Below are entries. Copy exactly the lines running from the line that holds "calculated band gap: 5.87 eV" to the line that holds "First-principles data", with both ends included.

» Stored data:
* * * * *

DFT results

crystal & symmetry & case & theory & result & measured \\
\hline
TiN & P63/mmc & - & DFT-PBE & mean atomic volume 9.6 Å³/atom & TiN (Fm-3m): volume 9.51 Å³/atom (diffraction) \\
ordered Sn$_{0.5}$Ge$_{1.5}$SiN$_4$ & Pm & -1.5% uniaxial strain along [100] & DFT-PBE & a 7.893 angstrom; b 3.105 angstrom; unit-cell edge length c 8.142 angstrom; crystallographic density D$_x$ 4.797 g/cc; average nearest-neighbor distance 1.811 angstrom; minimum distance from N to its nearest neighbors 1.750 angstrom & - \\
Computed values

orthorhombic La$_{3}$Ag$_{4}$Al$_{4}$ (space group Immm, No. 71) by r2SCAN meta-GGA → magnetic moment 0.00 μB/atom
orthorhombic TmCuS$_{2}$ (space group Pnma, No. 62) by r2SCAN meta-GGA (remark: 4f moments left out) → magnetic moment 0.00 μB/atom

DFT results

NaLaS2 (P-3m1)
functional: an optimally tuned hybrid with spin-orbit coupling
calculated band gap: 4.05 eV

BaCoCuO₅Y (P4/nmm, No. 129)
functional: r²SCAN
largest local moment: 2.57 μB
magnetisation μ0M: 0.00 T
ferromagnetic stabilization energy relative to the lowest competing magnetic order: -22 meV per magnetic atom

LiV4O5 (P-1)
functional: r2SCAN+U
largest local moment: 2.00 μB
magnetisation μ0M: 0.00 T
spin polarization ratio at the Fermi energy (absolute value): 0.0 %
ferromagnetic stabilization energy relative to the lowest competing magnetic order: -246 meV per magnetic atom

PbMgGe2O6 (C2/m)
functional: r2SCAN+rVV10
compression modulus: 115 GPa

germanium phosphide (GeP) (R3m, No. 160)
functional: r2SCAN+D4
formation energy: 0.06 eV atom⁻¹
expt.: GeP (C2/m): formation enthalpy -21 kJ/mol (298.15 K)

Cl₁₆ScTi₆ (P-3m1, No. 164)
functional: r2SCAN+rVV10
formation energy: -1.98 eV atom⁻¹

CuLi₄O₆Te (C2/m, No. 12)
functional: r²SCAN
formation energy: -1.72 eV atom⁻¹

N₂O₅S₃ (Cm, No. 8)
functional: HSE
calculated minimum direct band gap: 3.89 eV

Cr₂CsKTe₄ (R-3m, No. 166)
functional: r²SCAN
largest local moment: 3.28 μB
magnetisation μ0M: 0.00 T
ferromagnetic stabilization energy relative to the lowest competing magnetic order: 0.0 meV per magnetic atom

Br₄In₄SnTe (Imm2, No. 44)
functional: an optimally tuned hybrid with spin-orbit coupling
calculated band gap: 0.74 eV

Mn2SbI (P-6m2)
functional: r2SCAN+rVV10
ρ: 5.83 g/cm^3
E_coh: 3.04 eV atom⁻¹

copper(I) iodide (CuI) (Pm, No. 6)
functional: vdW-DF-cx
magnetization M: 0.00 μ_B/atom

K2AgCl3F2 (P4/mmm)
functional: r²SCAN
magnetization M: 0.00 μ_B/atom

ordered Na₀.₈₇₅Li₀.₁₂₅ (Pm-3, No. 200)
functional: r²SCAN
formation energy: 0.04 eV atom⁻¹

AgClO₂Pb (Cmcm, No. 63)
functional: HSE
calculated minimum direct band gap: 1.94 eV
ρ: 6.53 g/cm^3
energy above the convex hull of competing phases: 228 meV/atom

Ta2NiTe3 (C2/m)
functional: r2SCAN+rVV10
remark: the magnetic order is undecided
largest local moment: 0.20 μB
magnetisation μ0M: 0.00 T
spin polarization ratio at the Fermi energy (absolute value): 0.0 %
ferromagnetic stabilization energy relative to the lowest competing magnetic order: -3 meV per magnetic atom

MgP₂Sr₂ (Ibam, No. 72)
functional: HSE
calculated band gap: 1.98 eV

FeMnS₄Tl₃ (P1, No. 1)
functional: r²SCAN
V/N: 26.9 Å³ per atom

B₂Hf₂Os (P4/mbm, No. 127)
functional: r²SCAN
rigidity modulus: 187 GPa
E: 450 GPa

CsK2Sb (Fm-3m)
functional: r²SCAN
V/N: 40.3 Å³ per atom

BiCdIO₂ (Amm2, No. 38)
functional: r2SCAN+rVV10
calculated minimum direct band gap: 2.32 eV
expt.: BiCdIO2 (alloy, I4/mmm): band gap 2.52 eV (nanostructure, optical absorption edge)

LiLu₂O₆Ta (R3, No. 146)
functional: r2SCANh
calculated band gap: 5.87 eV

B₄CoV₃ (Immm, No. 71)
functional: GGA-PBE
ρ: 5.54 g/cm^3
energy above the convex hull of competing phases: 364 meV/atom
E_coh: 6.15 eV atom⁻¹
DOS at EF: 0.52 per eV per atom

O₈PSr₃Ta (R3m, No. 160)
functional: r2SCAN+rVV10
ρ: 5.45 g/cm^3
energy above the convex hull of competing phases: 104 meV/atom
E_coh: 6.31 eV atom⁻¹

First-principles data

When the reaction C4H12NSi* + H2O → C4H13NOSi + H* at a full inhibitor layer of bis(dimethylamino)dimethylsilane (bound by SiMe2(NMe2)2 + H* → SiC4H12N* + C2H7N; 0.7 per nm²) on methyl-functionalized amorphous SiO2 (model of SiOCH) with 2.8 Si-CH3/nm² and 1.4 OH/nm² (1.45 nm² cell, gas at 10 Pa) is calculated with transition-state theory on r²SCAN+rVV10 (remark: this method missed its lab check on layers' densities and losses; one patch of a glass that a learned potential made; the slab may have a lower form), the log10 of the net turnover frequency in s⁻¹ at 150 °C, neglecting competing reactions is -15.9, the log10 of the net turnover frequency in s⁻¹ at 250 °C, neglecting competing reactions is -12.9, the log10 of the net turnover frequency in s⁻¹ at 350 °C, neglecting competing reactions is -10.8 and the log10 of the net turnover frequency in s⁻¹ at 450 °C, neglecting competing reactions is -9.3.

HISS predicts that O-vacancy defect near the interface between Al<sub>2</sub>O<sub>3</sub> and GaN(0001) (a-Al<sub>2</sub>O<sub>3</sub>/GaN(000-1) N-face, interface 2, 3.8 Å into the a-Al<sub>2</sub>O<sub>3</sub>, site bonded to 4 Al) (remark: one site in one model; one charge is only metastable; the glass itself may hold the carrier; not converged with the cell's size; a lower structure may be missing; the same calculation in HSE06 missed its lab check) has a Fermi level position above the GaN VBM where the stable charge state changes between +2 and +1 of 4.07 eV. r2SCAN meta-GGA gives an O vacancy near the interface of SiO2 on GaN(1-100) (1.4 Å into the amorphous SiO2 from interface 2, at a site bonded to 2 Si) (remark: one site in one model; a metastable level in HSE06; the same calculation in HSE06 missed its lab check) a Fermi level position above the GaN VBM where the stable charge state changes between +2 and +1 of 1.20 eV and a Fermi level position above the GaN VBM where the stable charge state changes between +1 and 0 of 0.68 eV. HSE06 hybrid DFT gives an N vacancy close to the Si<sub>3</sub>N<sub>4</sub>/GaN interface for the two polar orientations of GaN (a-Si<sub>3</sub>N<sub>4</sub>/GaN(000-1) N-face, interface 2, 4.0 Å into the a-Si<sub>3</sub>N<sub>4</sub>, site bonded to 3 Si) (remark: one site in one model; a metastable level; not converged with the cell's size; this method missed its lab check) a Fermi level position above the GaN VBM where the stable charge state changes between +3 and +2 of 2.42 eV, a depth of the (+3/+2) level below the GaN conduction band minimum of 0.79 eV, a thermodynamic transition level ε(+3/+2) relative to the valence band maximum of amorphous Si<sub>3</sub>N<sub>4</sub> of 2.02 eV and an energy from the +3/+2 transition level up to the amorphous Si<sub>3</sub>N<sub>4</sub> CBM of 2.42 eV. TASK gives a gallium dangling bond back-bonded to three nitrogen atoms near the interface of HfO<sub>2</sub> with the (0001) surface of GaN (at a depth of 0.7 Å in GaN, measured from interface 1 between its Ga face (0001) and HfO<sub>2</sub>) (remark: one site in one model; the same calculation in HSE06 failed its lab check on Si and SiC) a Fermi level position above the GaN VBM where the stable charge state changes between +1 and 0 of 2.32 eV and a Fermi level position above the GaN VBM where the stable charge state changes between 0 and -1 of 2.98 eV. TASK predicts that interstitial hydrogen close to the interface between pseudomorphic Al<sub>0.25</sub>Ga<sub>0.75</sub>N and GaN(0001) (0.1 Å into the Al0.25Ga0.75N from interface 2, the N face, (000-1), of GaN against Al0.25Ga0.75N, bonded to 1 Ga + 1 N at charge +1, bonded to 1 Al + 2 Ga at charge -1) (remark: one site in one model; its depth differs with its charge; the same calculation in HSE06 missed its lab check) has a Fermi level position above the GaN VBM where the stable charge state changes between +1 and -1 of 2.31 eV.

* * * * *

» SOLUTION:
calculated band gap: 5.87 eV

B₄CoV₃ (Immm, No. 71)
functional: GGA-PBE
ρ: 5.54 g/cm^3
energy above the convex hull of competing phases: 364 meV/atom
E_coh: 6.15 eV atom⁻¹
DOS at EF: 0.52 per eV per atom

O₈PSr₃Ta (R3m, No. 160)
functional: r2SCAN+rVV10
ρ: 5.45 g/cm^3
energy above the convex hull of competing phases: 104 meV/atom
E_coh: 6.31 eV atom⁻¹

First-principles data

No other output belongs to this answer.